(SUPPLIED PASSAGE)

We’re all animals in this jungle of life trying to survive, however; if we live a higher law,  we can help someone else live more completely, by making it easier for them to survive.

We can sit on the sidelines and watch life pass us by or we can get on the court and make a difference in the outcome of the team.  If it is to be, it is truly up to me.  Sometimes the team that we choose may only be yourself and God.  However, with God, nothing is impossible😇.

Presence

December 28, 2016

Today I choose to be present in my life.  I choose to embrace today with power and strength.  I have come to realize that this very moment, this very second, this very minute is my life.  I have a choice to be present in my life.

We spend far too many days regretting the past, worrying about yesterday and so consumed with the future that today, the only day that really matters, gets swept under the rug.

I have chosen to be present today.  I choose  to be happy, to find joy in the beauty and stillness that surrounds me.  It is the dawning of a new day and  endless possibilities for an even brighter tomorrow.

I know God lives, I know he loves me, I know that no matter how tough some days can be, he will always love me.

(End SUPPLIED PASSAGE)

*WORK ORDER 1*: Decide whether each statement agrees with the supplied passage, answering yes or no and quoting the deciding words exactly: (a) With God, nothing is impossible. (b) We spend too few days regretting the past. (c) The date given under "Presence" is December 18, 2016.
*WORK ORDER 2*: List the three things that the writer claims to know, each introduced by "I know", in the last sentence of the supplied passage.

(RECORDED INFORMATION)

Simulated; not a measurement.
{"formula": "YBi3Te6", "space_group": "P2_1/m", "property": "band gap", "method": {"name": "HSE06, without phonons or spin–orbit coupling, but for the values that name the coupling", "program": "dft", "known_error": "In our tests on 56 compounds of Tl, Pb or Bi, HSE06 without spin–orbit coupling missed the measured gap by 0.5 eV on average, and was usually too wide."}, "notes": ["HSE06's band edges were sought on its k-mesh, at points where the ground state's bands lie at or near their edges, and where its own levels pointed to a narrower gap. So a place that symmetry doesn't fix is usually taken from those bands, and is only rough.", "The change that spin–orbit coupling makes to the gap is from HSE06 made self-consistent with it.", "The gap with the coupling is the one to compare with measurement.", "In our tests on 16 gaps under 4 eV, HSE06 with the coupling was 0.2 eV narrower than measured on average, and it can be 1 eV narrower in an ionic crystal.", "Coordinates of k are in the reciprocal axes of the conventional cell."], "caution": "Some of these results are doubtful; see the notes after them.", "values": {"band_gap_eV": 1.01, "gap_type": "indirect", "valence_top_at": "zone-boundary point k = (0, 0, 0.5)", "conduction_bottom_at": "near k = (0.47, 0, −0.32)", "least_direct_gap_eV": 1.07, "least_direct_gap_at": "near k = (0.06, 0, −0.44)", "band_gap_with_spin_orbit_eV": 0.12, "least_direct_gap_with_spin_orbit_eV": 0.35}, "structure": {"cell": {"a": 13.049, "b": 4.325, "c": 13.009, "beta": 109.9}, "sites": [["Y", "2e", 0.1917, 0.25, 0.042], ["Bi", "2e", 0.3407, 0.25, 0.4443], ["Bi", "2e", 0.599, 0.25, 0.1459], ["Bi", "2e", 0.9645, 0.25, 0.6958], ["Te", "2e", 0.1218, 0.25, 0.4776], ["Te", "2e", 0.2359, 0.25, 0.8075], ["Te", "2e", 0.5668, 0.25, 0.3891], ["Te", "2e", 0.6109, 0.25, 0.9208], ["Te", "2e", 0.7658, 0.25, 0.758], ["Te", "2e", 0.9691, 0.25, 0.1015]], "relaxed_in": "r²SCAN+rVV10", "starting_structure": "a calculated one from the Alexandria database"}, "ground_state": {"method": "r²SCAN+rVV10", "program": "dft", "energy_above_hull_meV_per_atom": 45, "band_gap_eV": 0.79, "band_gap_with_spin_orbit_eV": 0.0, "magnetic_order": "none"}, "notes_on_the_results": {"notes": ["At their nearest, the two edges' k-points lie 0.26 Å⁻¹ apart.", "In so narrow a gap the coupling may have inverted the bands, which this calculation doesn't check."]}, "run_times": {"this_property": ["HSE06 single point with band energies, 2 runs (20 atoms): 33 s (15 k-points, bands at 11 k-points) and 47 s (18 k-points, bands at 10 k-points) on 32 vCPUs.", "HSE06 single point with band energies (20 atoms, 8 k-points, bands at 9 k-points): 51 s on 16 vCPUs (AMD EPYC).", "HSE06+SOC single point with band energies, 4 runs (20 atoms, 15 k-points): from 11 min (bands at 4 k-points) to 23 min (bands at 14 k-points) on 8 vCPUs, summing to 67 min.", "Together these used 9.9 vCPU-hours."]}}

(End RECORDED INFORMATION)

*EXERCISE ANSWER 1*:
(a) Yes: "with God, nothing is impossible"
(b) No: "We spend far too many days regretting the past"
(c) No: "December 28, 2016"

*EXERCISE ANSWER 2*:
- God lives
- He loves the writer
- No matter how tough some days can be, he will always love the writer